# Probabilities at Mafia

1. Apr 19, 2010

### Gerenuk

Does anyone know the game
http://en.wikipedia.org/wiki/Mafia_(party_game)
?

I was trying to calculate probabilities with the assumptions that all players are dumb and slay a random person at day. Basically every night one of the good people dies and then a random one of the rest dies. So I wrote down (g=good, b=bad)
P(g,b)=(g-1)/(g+b-1)*P(g-2,b)+b/(g+b-1)*P(g-1,b-1)
P(g<=b)=0
P(b=0)=1
for the probability that the good people win.

Now I was surprised about the non-monotonicity. In my calculations it seems for example
P(g=4,b=1)>P(g=5,b=1)

Have I missed something out? Why does it depend on odd/even so much?
By this calculations werewolves should sometime be decreased if the number of players is increased?

2. Apr 20, 2010

### Martin Rattigan

I don't understand what happens if it arrives at 1 of each on a day slot (either would have to be very dumb indeed to vote to chop himself), but assuming they draw lots the lack of monotonicity is real.

E.g. it may be surprising that starting with a day slot the goodies do better to have one goody v one baddy than two goodies v one baddy but if you think about it it's right.

I append a javascript. (To run paste into a .htm file and drop it into a browser.

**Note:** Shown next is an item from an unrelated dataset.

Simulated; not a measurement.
{"formula": "YAg2Si2", "space_group": "I4/mmm", "property": "optical response and colour of a metal", "method": {"name": "r²SCAN", "program": "dft", "known_error": "In our tests on 21 metals, its reflectance near 633 nm missed the measured one by 4 percentage points in the median, but by 19 to 28 in copper, TiN and AuAl₂, and in an earlier test by 38 in VN."}, "notes": ["The spectrum is that of independent particles, without local fields or spin–orbit coupling. The free electrons' damping isn't calculated, but taken as 0.1 eV. The transitions between bands are smeared by 0.1 eV, and their lifetimes, which would smooth peaks and dips, are left out.", "A reflectance is a flat surface's at normal incidence, and the colour is that of its mirror reflection in daylight. They and ε are means over polarisations. The film is free-standing and has that mean ε, and the sunlight is AM1.5G. The sphere is far smaller than the wavelength, and a value for a range is a mean over photon energy.", "r²SCAN puts the filled d bands of Ag too high, so any transitions from them begin too low, in a true metal by some tenths of an eV.", "The lowest plasmon is taken as the first energy at which ε₁ rises through zero with an ε₂ under 2, or under 5 if that zero is sharp. The strongest peak of energy loss can lie far higher. Over 8 eV ε₁ often grazes zero, so the plasmon can be many eV wide, and another zero could have counted. Its energy hasn't been tested against measurement."], "values": {"unscreened_plasma_energy_of_free_electrons_eV": 4.44, "least_unscreened_plasma_energy_over_polarisations_eV": 4.25, "polarisation_of_plasmon_and_onset": "none, as they are those of the mean ε", "lowest_plasmon_eV": 14.68, "interband_onset_eV": null, "reflectance_percent": {"450 nm": 45, "550 nm": 46, "633 nm": 49, "650 nm": 50}, "permittivity_at_633_nm": {"ε1": 0.64, "ε2": 16}, "interband_ε2": {"0.5 eV": 9.0, "0.75 eV": 40, "1 eV": 36, "1.25 eV": 19, "1.5 eV": 16, "2 eV": 15, "3 eV": 13, "5 eV": 9.0}, "colour_CIELAB": {"L*": 73, "a*": 3, "b*": 1, "C*": 3}, "sunlight_absorbed_by_an_opaque_piece_percent": 47, "daylight_through_a_10_nm_film_percent": 31, "width_of_hyperbolic_range_eV": 0.0, "absorption_of_a_small_sphere_in_water_um2_per_um3": {"400 to 700 nm": 16, "700 to 1350 nm": 7.1}, "mean_interband_ε2_from_800_to_2500_nm": 27}, "structure": {"cell": {"a": 4.131, "c": 10.765}, "sites": [["Y", "2a", 0, 0, 0], ["Ag", "4d", 0, 0.5, 0.25], ["Si", "4e", 0, 0, 0.394]], "relaxed_in": "r²SCAN", "starting_structure": "a calculated one from the Materials Cloud three-dimensional crystals database, as copied in the data set Massive Atomic Diversity"}, "ground_state": {"method": "r²SCAN", "program": "dft", "energy_above_hull_meV_per_atom": 0, "magnetic_order": "none"}, "notes_on_the_results": {"notes": ["The free electrons' plasma energy is 4.44 eV (4.5 across c and 4.3 along c). The mean ε₁ first rises through zero at 0.61 eV, but with an ε₂ of 32 that is too damped to count as a plasmon. The lowest zero that is sharp, or has little loss, is the plasmon at 14.68 eV.", "Up to 8 eV, the mean ε₂ of the transitions between bands has a local peak of 45 at 0.8 eV. It is already over 1 at 0.3 eV, the lowest energy that is looked at, so no onset is given. A clear window, in which it stays under 1 just above the plasmon, is looked for only where the plasmon lies under 5 eV.", "At 633 nm, by axis, ε is 3.1 + 15i across c and −4.2 + 17i along c. Depending on the polarisation, it reflects 45% across c and 57% along c, a contrast of 11 points by the unrounded values.", "The absorption of a small sphere of it in water has no strong, clear peak between 0.5 and 5 eV, but rises to 57 μm² per μm³ by 5 eV. The sphere's plasmon needs ε₁ near −3.5 and a small ε₂.", "From 1.72 eV to 2.36 eV, ε₁ is negative for one polarisation and positive for another, and that is the widest of several such stretches. But to count as hyperbolic it has to be larger in size than ε₂ in both, and no such range is 0.05 eV wide. Within that stretch it comes nearest at 1.88 eV, where ε is 3.5 + 15i across c and −4.8 + 20i along c."]}, "run_times": {"this_property": ["r²SCAN single point with independent-particle optics (5 atoms, 800 k-points, 33 empty bands): 3.6 min on 4 vCPUs (Intel Xeon)."]}}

Set the range values to lowest and highest numbers of players for the two sides.) The first number shown is the goodies and the 'n' or 'd' represents night or day start.

<script>

range=[1,9]

function p(g,b,n){
if(g<0||b<0||(b==0&&g==0))return NaN
if(b==0)return 1
if(b>g)return 0
if(n)return p(g-1,b)
else return (g*p(g-1,b,1)+b*p(g,b-1,1))/(b+g)
}

for(k=0;k<2;k++)
for(i=range[0];i<=range[1];i++)
for(j=i;j<=range[1];j++)
document.writeln('('+j+','+i+','+(k?'n':'d')+') '+p(j,i,k).toFixed(3)+'<br>')

</script>

Last edited: Apr 20, 2010